Newspoll says 53 to 47

Kind of snuck up; in the Oz here. Up from 52 to 48.

Like the others except Nielsen, it shows a large increase in Labor’s primary support at expense of Greens and others, and small one in two party preferred. As happens after leadership changes, whether they turn out to be a good or bad idea. (Am repeating self, yes.)

Dennis Shanahan puts the argument, as Peter van Onselen and others also have, that primary vote and preferred PM are the only things that wot matter.

No doubt that’s what the party “hardheads” believe, but that doesn’t make it true. They believe all sorts of things.

25 Responses to “Newspoll says 53 to 47

  1. Pat Hills says:

    So the “bounce” is about 6 points in primary based on the 3 polls since the coup.

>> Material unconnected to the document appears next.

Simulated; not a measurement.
{"formula": "WMoO6", "space_group": "R3m", "property": "Seebeck coefficient against doping and temperature", "of": {"carriers": "holes"}, "method": {"name": "Boltzmann equation at a constant relaxation time, on HSE06's bands with spin–orbit coupling, as our own script fitted them to its levels and r²SCAN's", "program": "The DFT code and BoltzTraP2 26.3.1", "known_error": "In our only tests with gaps over 1 eV in r²SCAN, on three oxides and TiCoSb, whose gaps reach 2.2 eV, it fell short of all 14 measured coefficients, typically by a third."}, "notes": ["BoltzTraP2 interpolated the bands from 257 k-points that symmetry leaves distinct, and misses further points near the edges by about 2 meV.", "Each mass is that of one parabolic band with as many holes and the same conductivity or Seebeck coefficient.", "The values without an axis are for grains of all orientations side by side.", "While one sign of carrier conducts, the coefficient depends on how the relaxation time changes with energy, and not on its length. The second set of values has scattering in proportion to the density of states, which in doped crystals missed measurements by more, nearly always falling short, and sometimes had the wrong sign.", "Doping only moves the Fermi level in the static crystal's bands, which is crude at 10²¹ per cm³. Phonon drag and polarons are left out, and whether the crystal can be so doped or so heated isn't calculated.", "The remaining notes are on the crystal's structure and ground state.", "The gap in r²SCAN is typically 20 to 30% too narrow, by our tests."], "caution": "Some of these results are doubtful; see the notes after them.", "structure": {"cell": {"a": 5.403, "c": 13.37}, "sites": [["W", "3a", 0, 0, 0], ["Mo", "3a", 0, 0, 0.4995], ["O", "9b", 0.1656, 0.8344, 0.6045], ["O", "9b", 0.1663, 0.8337, 0.1048]], "relaxed_in": "r²SCAN", "starting_structure": "a calculated one from the Alexandria database"}, "values": {"net_doping_per_cm3": [1e+18, 1e+19, 1e+20, 1e+21], "seebeck_coefficient_microvolt_per_K": {"300 K": [754, 555, 358, 163], "600 K": [817, 618, 420, 222], "900 K": [850, 651, 453, 254]}, "seebeck_coefficient_with_scattering_by_density_of_states_microvolt_per_K": {"300 K": [682, 485, 298, 148], "600 K": [796, 598, 401, 212], "900 K": [839, 640, 442, 246]}, "seebeck_coefficient_by_axis_microvolt_per_K": {"a": {"300 K": [752, 554, 356, 162], "600 K": [816, 617, 419, 221], "900 K": [849, 651, 452, 254]}, "c": {"300 K": [757, 558, 361, 166], "600 K": [819, 620, 422, 224], "900 K": [851, 653, 454, 255]}}, "conductivity_over_relaxation_time_1e18_per_ohm_m_s": {"300 K": [0.015, 0.15, 1.6, 16], "600 K": [0.016, 0.16, 1.6, 16], "900 K": [0.016, 0.16, 1.6, 16]}, "conductivity_over_relaxation_time_by_axis_1e18_per_ohm_m_s": {"a": {"300 K": [0.016, 0.16, 1.6, 16], "600 K": [0.016, 0.16, 1.6, 16], "900 K": [0.016, 0.16, 1.6, 16]}, "c": {"300 K": [0.014, 0.14, 1.4, 15], "600 K": [0.015, 0.15, 1.5, 15], "900 K": [0.015, 0.15, 1.5, 15]}}, "fermi_level_below_the_valence_band_top_eV": {"300 K": [-0.15, -0.09, -0.03, 0.05], "600 K": [-0.36, -0.24, -0.12, 0.02], "900 K": [-0.58, -0.4, -0.22, -0.03]}, "conductivity_mass_in_electron_masses": {"300 K": [1.8, 1.8, 1.8, 1.8], "600 K": [1.8, 1.8, 1.8, 1.8], "900 K": [1.8, 1.8, 1.8, 1.8]}, "seebeck_mass_in_electron_masses": {"300 K": [7.5, 7.5, 7.5, 6.9], "600 K": [6.1, 6.1, 6.1, 5.8], "900 K": [5.3, 5.3, 5.2, 5.1]}, "highest_power_factor_over_relaxation_time_1e10_W_per_m_K2_s": {"300 K": 42, "600 K": 78, "900 K": 100}, "doping_at_that_power_factor_per_cm3": {"300 K": 1e+21, "600 K": 1e+21, "900 K": 1e+21}, "seebeck_coefficient_at_that_power_factor_microvolt_per_K": {"300 K": 163, "600 K": 222, "900 K": 254}, "gap_of_these_bands_eV": 3.17}, "ground_state": {"method": "r²SCAN", "program": "dft", "energy_above_hull_meV_per_atom": 23, "magnetic_order": "none"}, "notes_on_the_results": {"notes": ["The bands are r²SCAN's, corrected by a fit to HSE06's own levels at 52 k-points. Near the edges the fit misses a point that is left out of it by about 3 meV, on average.", "The bands have a gap of 3.17 eV, against a gap of 2.26 eV in r²SCAN with spin–orbit coupling.", "Within 0.3 eV of their top, the valence bands have maxima at Γ (one valley) and at Γ (one valley, shared by 2 bands, 0.04 eV lower).", "The highest power factor is sought among the dopings of 10¹⁷ to 10²¹ per cm³ that give the coefficient the carriers' own sign, and leave the Fermi level within 0.5 eV of the gap. At 300, 600 and 900 K it is still rising at one of those limits.", "The remaining notes are on the crystal's structure and ground state.", "Another structure of this formula, one from our own calculations in space group Pmn2_1, lies 19 meV per atom below the crystal."]}, "run_times": {"this_property": ["r²SCAN+SOC single point with band energies, 3 runs (8 atoms, 108 k-points): from 9 s (bands at 44 k-points) to 16 s (bands at 163 k-points) on 16 vCPUs (AMD EPYC), summing to 38 s.", "r²SCAN+SOC single point with band energies, 3 runs (8 atoms, 108 k-points): from 11 s (bands at 7 k-points) to 12 s (bands at 17 k-points) on 4 vCPUs (AMD EPYC), summing to 35 s.", "Gaussian-process model of a hybrid's correction to the bands, 3 runs: 2 to 3 s each on 4 vCPUs (AMD EPYC), summing to 7 s.", "HSE06+SOC single point with band energies, 2 runs (8 atoms, 4×4×4 k-mesh, light settings): 91 s (bands at 17 k-points) and 1.8 min (bands at 22 k-points) on 16 vCPUs (AMD EPYC).", "BoltzTraP2, band interpolation and Boltzmann transport (8 atoms, 16 bands, 257 irreducible k-points): 13 s on 4 vCPUs (AMD EPYC).", "BoltzTraP2, band interpolation and search for valleys (8 atoms, 16 bands, 257 irreducible k-points): 5 s on 4 vCPUs (AMD EPYC).", "Together these used 67 vCPU-minutes."]}}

    Lose half the “bounce” and its a toss-up election.

  2. Doug says:

    Depends if you beleve Morgan before the coup that showed a 3 point bounce in primary for the ALP largely from the others

  3. Geoff Lambert says:

    Regardless of their beliefs, they have pretty good number crunchers.

    Howard’s 1996 46-seat majority caught all except a few of us (ahem) by surprise, but it didn’t catch THEM by surprise. Both Gary Gray and the Liberal party equivalent (Lynton Crosby?) later confirmed that the numbers were exactly in line with their predictions and which had been constant for 6 months.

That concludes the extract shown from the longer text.